## Task brief
In the data, find each line where the word "enthalpy" appears and list that line.

Collected data:
## gas-phase reaction InMe2(CH2SiMe3) → InMe2 + CH2SiMe3
PBE0-D3(BJ) results
remark: not checked against measurements
reaction enthalpy for bond cleavage at 298 K: 262.9 kJ/mol
entropy change of the reaction at 298 K and 1 bar: 189 J/(mol K)

## gas-phase reaction Ge(NMe2)4 → Ge(NMe2)3 + NMe2
ωB97M(2)//PBE0-D3(BJ) results
remark: not checked against measurements
reaction enthalpy for bond cleavage at 298 K: 313.8 kJ/mol

## gas-phase reaction Mo(C6H6)(CO)3 → Mo(CO)3 + C6H6
CCSD(T)//PBE0-D3(BJ) results
remark: not checked against measurements
reaction enthalpy for bond cleavage at 298 K: 277.7 kJ/mol

## the gas-phase reaction TaCl4(NMe2) → TaCl3(NMe2) + Cl
CCSD(T)//PBE0-D3(BJ) results
reaction enthalpy for bond cleavage at 298 K: 362.4 kJ/mol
DFT results

Q: What does HSE06 give for a substitutional tin atom paired with a carbon self-interstitial (Sn<sub>C</sub>–C<sub>i</sub>) in cubic diamond (C) (remark: Sn_C–C_i(+1) may not be converged; Sn_C–C_i(0) may not be converged)?
A: The (1+/0) charge transition level above the VBM is 1.14 eV and the (1+/0) charge transition level below the CBM is 4.17 eV.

formula, symmetry, case, functional, surface energy [J/m²]
Ta3Se4, "P6_3/m, #176", (11-20) face, r²SCAN+rVV10, 0.91
ordered Mg0.5Zn0.5O, "Pna2_1, #33", (010) face, DFT-r2SCAN, 1.35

{"compound": "bare (0001) face of ruthenium", "system": "reaction Ru(tmm)(CO)3 → Ru(tmm)(CO)2* + CO* (Ru(tmm)(CO)3 = tricarbonyl(trimethylenemethane)ruthenium) at a full inhibitor layer of 1,2,4-triazole (bound by triazole → C2H3N3*; 3.8 per nm²), less one molecule per cell,, slab cell with a surface area of 1.57 nm²", "method": "r2SCAN+rVV10", "remark": "the inhibitors move aside, over an unknown barrier", "Bader charge of the reacting C atom at the transition state [e]": 0.73}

Simulation summary

vanadium trichloride (space group No. 2); DFT-HSE06; theoretical direct gap E_g^dir: 2.86 eV [experiment: VCl3 (R-3): band gap 2.08 eV (film, 1 layer, 4.3 K, scanning tunnelling spectroscopy)]
indium orthoarsenate (space group No. 88); DFT-r2SCAN; valence-band hole effective mass within the ab plane: 3.2 mₑ; m_h* (∥ c): 13 mₑ
NiCoMn₂ (space group No. 123); DFT-r2SCAN; mean Mn Bader volume: 10.9 Å^3; mean Co Bader volume: 12.7 Å^3; mean Ni Bader volume: 13.4 Å^3
CuY₈Ge₅ (space group No. 82); DFT-r2SCAN; magnetization M: 0.06 μB/atom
Computed values

At the DFT (r2SCAN) level, MgPt5 intermetallic (space group Cmmm, #65) (+0.75% axial strain in the [100] direction) (remark: without LO-TO splitting) shows a highest optical phonon frequency at Γ of 288 cm⁻¹. At the hybrid DFT (HSE06) level, AgSn2 (space group I4/mcm) (remark: without LO-TO splitting) shows a highest optical phonon frequency at Γ of 146 cm⁻¹. According to PET-OMAD-S (machine-learned potential), BaBi (space group P-6m2) (remark: without LO-TO splitting) has a highest optical phonon frequency at Γ of 97 cm⁻¹. At the PET-OMAD-S (machine-learned potential) level, Mg3ZnSe4 (space group P-43m) (remark: without LO-TO splitting) shows a highest optical phonon frequency at Γ of 297 cm⁻¹. At the DFT-PBEsol level, the cesium magnesium gold selenide CsMgAuSe2 (space group Cmme, #67) (remark: without LO-TO splitting) shows a highest optical phonon frequency at Γ of 327 cm⁻¹. At the hybrid DFT (HSE06) level, Ti6O (space group P-31m) (+3.6% uniaxial strain along [0001]) (remark: without LO-TO splitting) shows a highest optical phonon frequency at Γ of 484 cm⁻¹. At the DFT (r2SCAN) level, the potassium mercury indium selenide KHg2InSe4 (space group I222, #23) (+4.5% [100]/[010] shear strain) (remark: without LO-TO splitting) shows a highest optical phonon frequency at Γ of 245 cm⁻¹. At the hybrid DFT (HSE06) level, ThNF (space group R-3m, #166) (biaxial ε∥ = +0.75%, (0001) plane) (remark: without LO-TO splitting) shows a highest optical phonon frequency at Γ of 581 cm⁻¹. According to HSE06+D3, ZrHf2SSe5 (space group Cm, #8) (biaxial ε∥ = +1%, (001) plane) (remark: without LO-TO splitting) has a highest optical phonon frequency at Γ of 293 cm⁻¹. According to PET-OMAD-S (machine-learned potential), In2SbBi (space group P-4m2, #115) (remark: without LO-TO splitting) has a highest optical phonon frequency at Γ of 167 cm⁻¹. According to rigid-ion Morse (force field), ilmenite-type TiNiO3 (-0.5% axial strain in the [0001] direction) (remark: not the ground state; without LO-TO splitting) has a highest optical phonon frequency at Γ of 806 cm⁻¹. Experiment gives unstrained TiNiO3 (R-3) a highest zone-centre phonon of 705 cm⁻¹ (powder, Raman spectroscopy). At the DFT (r2SCAN) level, CuAgGa2Br8 (space group C2) (at 1.5 GPa) (remark: without LO-TO splitting) shows a highest optical phonon frequency at Γ of 280 cm⁻¹.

## Solution to this exercise
reaction enthalpy for bond cleavage at 298 K: 262.9 kJ/mol
reaction enthalpy for bond cleavage at 298 K: 313.8 kJ/mol
reaction enthalpy for bond cleavage at 298 K: 277.7 kJ/mol
reaction enthalpy for bond cleavage at 298 K: 362.4 kJ/mol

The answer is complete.